Your instructions |
From the text below on the Covenant of Omar, list every country named as a place where the extra head-tax was enforced in some form.

This inferiority is prescribed in the Koran itself, and is elaborated upon in the hadith, the traditional sayings attributed to the prophet Muhammad. Wherever Jews have lived under Islam, their condition has been determined by the legal ordinances of the Koran, which forbids followers of Muhammad from dealings with Jews, promises their eventual downfall and ignominy “because they disbelieve the revelations of Allah and slew the prophets wrongly,” and in general denounces them as the enemies of the faith. It was to such Koranic imprecations that President Sadat of Egypt referred in 1972 when he said of Jerusalem: “We shall take it out of the hands of those of whom the Koran said, ‘It is written that they shall be demeaned and made wretched.’ . . . We shall celebrate the defeat of Israeli arrogance so that they shall return and be as the Koran said of them, a people ‘condemned to humiliation and misery.’”
The 7th-century Covenant of Omar delineates the twelve laws under which a dhimmi, or non-Muslim, was allowed to exist as a non-believer among believers. The charter codified the conditions of life for Jews (and Christians) under Islam—a life which became forfeit if the law was broken. According to the Covenant, Jews were compelled to wear a distinctive (sometimes dark-blue or black) habit with sash, and a yellow piece of cloth as badge; they were not allowed to perform their religious practices in public, or to own a horse; they were forbidden to drink wine in public; and they were required to bury their dead without letting their grief be heard by the Muslims. Islam’s religious law decreed the lightest of penalties for a Muslim who murdered a non-Muslim; the testimony of a Jew (or Christian) against a Muslim was held invalid. As payment for being allowed so to live, the dhimmi paid a special head-tax and a special property tax.
These and other harsh restrictions of the Covenant were carried down through the centuries, implemented with varying degrees of cruelty or flexibility depending upon the character of a particular Muslim ruler. The extra head-tax, for example, was enforced in some form until 1909 in Egypt, Iraq, Syria, Lebanon, and Turkey, until 1925 in Iran, and in Yemen until the present day. Throughout the centuries, the Jews were the first to suffer in times of economic turmoil or political upheaval, and were also the victims of sporadic mass murders.

Record extracts |
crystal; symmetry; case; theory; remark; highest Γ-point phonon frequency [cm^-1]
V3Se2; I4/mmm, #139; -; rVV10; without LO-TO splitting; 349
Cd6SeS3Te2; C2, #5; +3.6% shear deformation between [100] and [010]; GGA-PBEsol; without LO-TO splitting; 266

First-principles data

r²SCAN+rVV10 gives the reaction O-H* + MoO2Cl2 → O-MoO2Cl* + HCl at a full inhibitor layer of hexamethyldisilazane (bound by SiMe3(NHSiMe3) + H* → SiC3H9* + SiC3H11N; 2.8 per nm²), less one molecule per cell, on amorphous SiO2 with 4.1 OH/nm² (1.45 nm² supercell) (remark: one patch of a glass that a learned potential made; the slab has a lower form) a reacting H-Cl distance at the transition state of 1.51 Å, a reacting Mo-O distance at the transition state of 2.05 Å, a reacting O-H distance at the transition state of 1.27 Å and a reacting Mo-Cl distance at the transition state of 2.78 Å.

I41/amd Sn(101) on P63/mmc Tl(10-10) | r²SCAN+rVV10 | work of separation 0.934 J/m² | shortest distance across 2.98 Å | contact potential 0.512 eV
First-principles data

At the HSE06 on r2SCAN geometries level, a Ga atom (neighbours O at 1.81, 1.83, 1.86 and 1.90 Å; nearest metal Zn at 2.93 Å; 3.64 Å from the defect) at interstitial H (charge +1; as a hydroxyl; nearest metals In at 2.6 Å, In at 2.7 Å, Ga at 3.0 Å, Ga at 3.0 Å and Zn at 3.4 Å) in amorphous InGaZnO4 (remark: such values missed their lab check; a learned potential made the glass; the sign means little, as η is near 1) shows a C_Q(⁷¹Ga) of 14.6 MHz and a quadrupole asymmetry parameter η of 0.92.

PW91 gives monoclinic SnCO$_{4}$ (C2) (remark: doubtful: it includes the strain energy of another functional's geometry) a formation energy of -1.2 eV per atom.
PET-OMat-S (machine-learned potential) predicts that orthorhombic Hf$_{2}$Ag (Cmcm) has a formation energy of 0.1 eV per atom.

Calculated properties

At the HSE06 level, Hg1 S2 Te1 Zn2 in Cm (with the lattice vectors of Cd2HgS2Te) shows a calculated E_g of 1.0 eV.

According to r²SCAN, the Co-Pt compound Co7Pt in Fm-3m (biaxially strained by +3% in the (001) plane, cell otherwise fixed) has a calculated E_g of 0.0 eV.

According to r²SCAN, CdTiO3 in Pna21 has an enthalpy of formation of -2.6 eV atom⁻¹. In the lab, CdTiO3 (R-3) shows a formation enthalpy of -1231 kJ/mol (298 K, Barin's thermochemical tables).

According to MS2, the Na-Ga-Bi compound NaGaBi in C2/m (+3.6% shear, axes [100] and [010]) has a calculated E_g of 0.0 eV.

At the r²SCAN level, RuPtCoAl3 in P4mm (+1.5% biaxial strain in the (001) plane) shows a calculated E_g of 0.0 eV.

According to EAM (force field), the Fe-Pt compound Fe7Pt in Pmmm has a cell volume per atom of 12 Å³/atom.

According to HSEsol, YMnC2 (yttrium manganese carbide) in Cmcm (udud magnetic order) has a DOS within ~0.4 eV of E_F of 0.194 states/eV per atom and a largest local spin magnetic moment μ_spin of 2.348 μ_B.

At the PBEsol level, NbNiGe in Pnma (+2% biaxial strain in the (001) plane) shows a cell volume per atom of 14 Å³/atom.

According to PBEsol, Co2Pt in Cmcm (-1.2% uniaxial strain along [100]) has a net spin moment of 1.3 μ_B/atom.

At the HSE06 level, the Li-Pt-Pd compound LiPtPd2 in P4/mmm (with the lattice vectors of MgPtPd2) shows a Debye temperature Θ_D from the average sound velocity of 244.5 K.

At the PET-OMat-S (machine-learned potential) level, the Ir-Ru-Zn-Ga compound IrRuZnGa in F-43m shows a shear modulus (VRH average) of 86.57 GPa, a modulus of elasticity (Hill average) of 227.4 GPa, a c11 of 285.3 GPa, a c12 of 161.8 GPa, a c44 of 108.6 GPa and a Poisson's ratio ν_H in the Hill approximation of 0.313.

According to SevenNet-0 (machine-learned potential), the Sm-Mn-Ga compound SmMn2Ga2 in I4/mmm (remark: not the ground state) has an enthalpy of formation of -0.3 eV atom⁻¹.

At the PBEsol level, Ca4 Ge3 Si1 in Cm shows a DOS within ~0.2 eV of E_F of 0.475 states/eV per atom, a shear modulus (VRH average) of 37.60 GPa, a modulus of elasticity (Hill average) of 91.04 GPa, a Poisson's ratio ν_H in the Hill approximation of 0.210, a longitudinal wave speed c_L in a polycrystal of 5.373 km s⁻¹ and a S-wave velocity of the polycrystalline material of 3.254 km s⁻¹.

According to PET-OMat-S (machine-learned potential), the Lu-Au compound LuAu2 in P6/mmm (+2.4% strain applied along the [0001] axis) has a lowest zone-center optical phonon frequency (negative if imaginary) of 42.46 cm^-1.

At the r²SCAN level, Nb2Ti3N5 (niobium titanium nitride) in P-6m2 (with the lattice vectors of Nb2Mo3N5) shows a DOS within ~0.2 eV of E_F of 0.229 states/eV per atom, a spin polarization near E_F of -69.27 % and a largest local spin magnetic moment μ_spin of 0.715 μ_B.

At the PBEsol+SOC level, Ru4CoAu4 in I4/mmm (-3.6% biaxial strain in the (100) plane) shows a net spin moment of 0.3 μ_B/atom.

--

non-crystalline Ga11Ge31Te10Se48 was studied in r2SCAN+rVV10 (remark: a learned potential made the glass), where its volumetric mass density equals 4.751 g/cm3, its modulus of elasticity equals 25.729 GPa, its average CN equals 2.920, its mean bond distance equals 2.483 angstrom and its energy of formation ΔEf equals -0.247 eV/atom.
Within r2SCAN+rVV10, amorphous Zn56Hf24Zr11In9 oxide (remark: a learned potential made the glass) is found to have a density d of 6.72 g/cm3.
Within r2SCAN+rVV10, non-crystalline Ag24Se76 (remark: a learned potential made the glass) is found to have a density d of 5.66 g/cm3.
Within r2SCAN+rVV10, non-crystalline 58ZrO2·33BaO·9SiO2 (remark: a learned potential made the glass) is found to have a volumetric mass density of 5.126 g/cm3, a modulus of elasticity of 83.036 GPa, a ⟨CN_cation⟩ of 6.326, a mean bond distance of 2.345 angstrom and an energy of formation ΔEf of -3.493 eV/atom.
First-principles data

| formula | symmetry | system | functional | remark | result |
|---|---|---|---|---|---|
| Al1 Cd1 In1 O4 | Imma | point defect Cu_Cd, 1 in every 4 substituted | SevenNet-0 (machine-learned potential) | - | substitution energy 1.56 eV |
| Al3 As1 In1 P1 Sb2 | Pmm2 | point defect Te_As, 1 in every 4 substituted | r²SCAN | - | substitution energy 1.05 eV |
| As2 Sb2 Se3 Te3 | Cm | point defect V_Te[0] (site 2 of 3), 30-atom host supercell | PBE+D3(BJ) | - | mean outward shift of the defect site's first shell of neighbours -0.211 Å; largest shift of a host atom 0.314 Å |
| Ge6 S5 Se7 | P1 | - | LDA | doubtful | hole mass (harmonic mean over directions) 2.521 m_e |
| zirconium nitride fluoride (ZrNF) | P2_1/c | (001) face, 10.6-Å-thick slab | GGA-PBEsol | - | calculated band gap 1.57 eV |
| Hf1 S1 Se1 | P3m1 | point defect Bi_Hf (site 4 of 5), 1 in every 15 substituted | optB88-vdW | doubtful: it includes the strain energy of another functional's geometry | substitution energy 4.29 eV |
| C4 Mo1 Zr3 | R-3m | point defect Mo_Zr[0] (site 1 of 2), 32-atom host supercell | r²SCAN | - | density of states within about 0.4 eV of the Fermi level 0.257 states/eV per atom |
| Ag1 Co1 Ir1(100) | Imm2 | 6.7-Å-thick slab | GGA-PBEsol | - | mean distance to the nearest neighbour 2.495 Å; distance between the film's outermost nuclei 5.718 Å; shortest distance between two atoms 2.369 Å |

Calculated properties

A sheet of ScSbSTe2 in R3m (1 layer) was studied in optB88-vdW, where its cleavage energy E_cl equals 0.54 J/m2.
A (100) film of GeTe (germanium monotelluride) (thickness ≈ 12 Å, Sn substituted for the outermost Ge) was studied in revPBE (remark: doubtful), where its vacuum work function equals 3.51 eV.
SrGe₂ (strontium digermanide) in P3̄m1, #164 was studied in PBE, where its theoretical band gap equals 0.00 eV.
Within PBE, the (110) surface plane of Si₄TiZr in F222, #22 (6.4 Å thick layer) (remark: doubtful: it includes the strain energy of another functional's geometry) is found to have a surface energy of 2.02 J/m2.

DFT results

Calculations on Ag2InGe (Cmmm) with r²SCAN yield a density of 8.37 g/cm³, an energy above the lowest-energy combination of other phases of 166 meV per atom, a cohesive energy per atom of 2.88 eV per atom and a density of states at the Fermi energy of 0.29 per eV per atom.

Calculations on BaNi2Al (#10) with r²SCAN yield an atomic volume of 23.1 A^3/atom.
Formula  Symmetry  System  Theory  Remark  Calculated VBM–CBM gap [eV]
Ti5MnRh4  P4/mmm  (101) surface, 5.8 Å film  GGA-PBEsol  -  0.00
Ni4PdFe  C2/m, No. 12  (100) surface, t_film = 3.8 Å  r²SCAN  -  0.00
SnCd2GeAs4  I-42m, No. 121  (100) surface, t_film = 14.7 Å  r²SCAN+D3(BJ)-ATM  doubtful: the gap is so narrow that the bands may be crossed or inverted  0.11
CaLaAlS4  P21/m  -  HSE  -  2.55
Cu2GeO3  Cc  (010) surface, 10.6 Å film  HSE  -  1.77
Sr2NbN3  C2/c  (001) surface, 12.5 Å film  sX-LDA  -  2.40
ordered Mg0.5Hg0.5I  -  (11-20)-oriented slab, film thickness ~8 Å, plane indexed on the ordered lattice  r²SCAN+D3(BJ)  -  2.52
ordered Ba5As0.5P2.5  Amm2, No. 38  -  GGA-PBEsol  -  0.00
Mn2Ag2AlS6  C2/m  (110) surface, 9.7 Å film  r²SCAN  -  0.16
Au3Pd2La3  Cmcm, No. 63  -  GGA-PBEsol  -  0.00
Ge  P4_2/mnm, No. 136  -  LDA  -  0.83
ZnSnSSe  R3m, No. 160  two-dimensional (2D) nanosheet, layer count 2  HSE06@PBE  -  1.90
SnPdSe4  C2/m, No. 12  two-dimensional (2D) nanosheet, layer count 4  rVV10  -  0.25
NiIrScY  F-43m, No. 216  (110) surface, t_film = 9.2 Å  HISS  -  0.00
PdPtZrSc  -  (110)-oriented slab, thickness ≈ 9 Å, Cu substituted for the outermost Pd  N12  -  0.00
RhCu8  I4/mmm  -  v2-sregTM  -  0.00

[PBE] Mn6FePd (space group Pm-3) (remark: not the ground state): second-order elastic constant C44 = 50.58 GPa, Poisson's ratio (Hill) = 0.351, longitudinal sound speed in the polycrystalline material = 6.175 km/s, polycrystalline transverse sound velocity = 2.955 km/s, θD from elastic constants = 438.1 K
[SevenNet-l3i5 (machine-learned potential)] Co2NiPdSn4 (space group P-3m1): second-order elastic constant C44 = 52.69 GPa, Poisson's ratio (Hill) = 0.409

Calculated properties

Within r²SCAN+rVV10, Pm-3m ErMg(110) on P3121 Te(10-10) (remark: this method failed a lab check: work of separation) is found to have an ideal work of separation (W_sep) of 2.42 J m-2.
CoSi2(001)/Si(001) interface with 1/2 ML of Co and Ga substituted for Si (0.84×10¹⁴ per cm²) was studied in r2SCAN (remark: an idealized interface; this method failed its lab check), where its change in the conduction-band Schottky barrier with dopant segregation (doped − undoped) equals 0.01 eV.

Solution to the exercise |
Egypt, Iraq, Syria, Lebanon, Turkey, Iran, Yemen